The European Union's foreign policy chief, Federica Mogherini, on Tuesday encouraged companies to do more business with Iran despite new U.S. sanctions, The Associated Press reported.

Mogherini insisted that Tehran had upheld its commitments under the 2015 deal to limit its nuclear program.

Speaking to reporters during her trip to Wellington, New Zealand, she added that it's up to Europeans to decide whom they want to trade with.

"We are doing our best to keep Iran in the deal, to keep Iran benefiting from the economic benefits that the agreement brings to the people of Iran because we believe this is in the security interests of not only our region, but also of the world," she said, according to AP.

"If there is one piece of international agreements on nuclear non-proliferation that is delivering, it has to be maintained," added Mogherini.

Her comments came a day after U.S. President Donald Trump signed an executive order officially reinstating U.S. sanctions against Iran.

The sanctions target Iran's access to American dollars and steel and automobile industries, ban trade with Iran in gold and other precious metals, and include other sanctions which were lifted under the 2015 deal.

Additional sanctions will be imposed on November 4, targeting Iran's oil and shipping industries.

The sanctions were reimposed three months after Trump pulled out of the 2015 deal under which sanctions on Iran were lifted in return for curbs to its nuclear program.

The European signatories to the deal did not agree with Trump’s move and are trying to save the accord, which they see as crucial to forestalling an Iranian nuclear weapon.

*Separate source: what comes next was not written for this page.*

Estimated by a model fitted to DFT

With estimated HSE06, we obtain for the complex formed by a Ga self-interstitial and a Ga self-interstitial in GaN (remark: shallow levels aren't counted) a donor ionization energy (+/0) of 0.37 eV. With surrogate HSE06, we obtain for the complex formed by Y on the B site and Y on the B site in cubic BAs (space group F4̄3m) (remark: shallow levels aren't counted) a donor ionization energy (+/0) of 1.76 eV. With ML-estimated HSE06, we obtain for the complex formed by Mg on the Sn site and Na on the Sn site in rutile SnO₂ (space group P4₂/mnm) (remark: shallow levels aren't counted) a donor ionization energy (+/0) of 2.36 eV. Calculations on Al on O's site next to P on Al's site in α-Al2O3 (space group R-3c) with surrogate HSE06 (remark: shallow levels aren't counted) yield an E_c − ε(5+/3+) of 5.38 eV. With ML-predicted HSE06, we obtain for Mo on Al's site next to Sn on Al's site in rhombohedral LaAlO3 (space group R-3c) (remark: shallow levels aren't counted) an E_c − ε(2+/+) of 1.43 eV. With ML-predicted HSE06, we obtain for the complex formed by C on the As site and antisite Ga on the As sublattice in GaAs (remark: shallow levels aren't counted) an E_c − ε(−/2−) of 0.57 eV. With ML-HSE06, we obtain for the complex formed by a missing Ti atom and interstitial Be in antiferrodistortive SrTiO₃ (remark: shallow levels aren't counted) an E_c − ε(2+/+) of 2.35 eV. Calculations on Cl on O's site next to W on Zr's site in monoclinic ZrO2 (space group P21/c) with ML-HSE06 (remark: shallow levels aren't counted) yield a donor ionization energy (+/0) of 0.88 eV. Calculations on Cl on Se's site next to F on Se's site in 2H-WSe2 (space group P63/mmc) with estimated HSE06 (remark: shallow levels aren't counted) yield a donor ionization energy (+/0) of 0.63 eV. With ML-predicted HSE06, we obtain for the complex formed by Ge on the Ga site and Se on the O site in beta-Ga₂O₃ (remark: shallow levels aren't counted) an E_c − ε(3+/+) of 3.21 eV. Calculations on the complex formed by Cl on the P site and K on the Ga site in GaP with surrogate HSE06 (remark: shallow levels aren't counted) yield a donor ionization energy (+/0) of 2.03 eV. With surrogate HSE06, we obtain for the complex formed by Ag on the Y site and interstitial F in cubic Y₂O₃ (space group Ia3̄) (remark: shallow levels aren't counted) a donor ionization energy (+/0) of 5.21 eV. Calculations on the complex formed by K on the Si site and interstitial Na in quartz (SiO₂) (space group P3₂21) with ML-estimated HSE06 (remark: shallow levels aren't counted) yield an E_c − ε(−/2−) of 4.17 eV. Calculations on the complex formed by Se on the O site and Sn on the Hf site in m-HfO₂ with estimated HSE06 (remark: shallow levels aren't counted) yield an E_c − ε(2+/0) of 3.98 eV. Calculations on Y on Ga's site next to Zn on Ga's site in InGaZnO4 (space group P2/m) (an ordered alloy) with ML-estimated HSE06 (remark: shallow levels aren't counted) yield a donor ionization energy (+/0) of 2.79 eV. Calculations on Ga on N's site next to interstitial O in h-BN (space group P63/mmc) with surrogate HSE06 (remark: shallow levels aren't counted) yield an E_c − ε(0/−) of 2.23 eV. Calculations on the complex formed by Ni on a lattice site and interstitial Li in diamond (C) with estimated HSE06 (remark: shallow levels aren't counted) yield an E_c − ε(0/−) of 2.41 eV. With estimated HSE06, we obtain for the complex formed by Al on the In site and interstitial N in bixbyite In₂O₃ (remark: shallow levels aren't counted) an E_c − ε(0/−) of 0.16 eV. With ML-estimated HSE06, we obtain for the complex formed by Ag on the Mg site and P on the O site in MgO (remark: shallow levels aren't counted) an E_c − ε(−/2−) of 3 eV. Calculations on the complex formed by O on the C site and interstitial Fe in 4H-SiC (space group P6₃mc) with ML-HSE06 (remark: shallow levels aren't counted) yield a donor ionization energy (+/0) of 0.98 eV. With surrogate HSE06, we obtain for the complex formed by interstitial Co and interstitial H in InP (remark: shallow levels aren't counted) an E_c − ε(2+/0) of 0.57 eV.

The European Union issued a "blocking statute" Monday to protect European businesses from the impact of the sanctions.

Mogherini, speaking at a news conference alongside New Zealand Foreign Minister Winston Peters, said the EU and New Zealand saw the need to maintain the nuclear deal with Iran, notwithstanding the U.S. withdrawal, and that she and Peters had discussed in detail how to keep open trade and financial channels with Iran.

"We are encouraging small and medium enterprises in particular to increase business with and in Iran as part of something (that) for us is a security priority," Mogherini said, explaining that trade is an integral part of the nuclear deal.

Trade between Iran and the EU "is a fundamental aspect of the Iranian right to have an economic advantage in exchange for what they have done so far, which is being compliant with all their nuclear-related commitments," she added.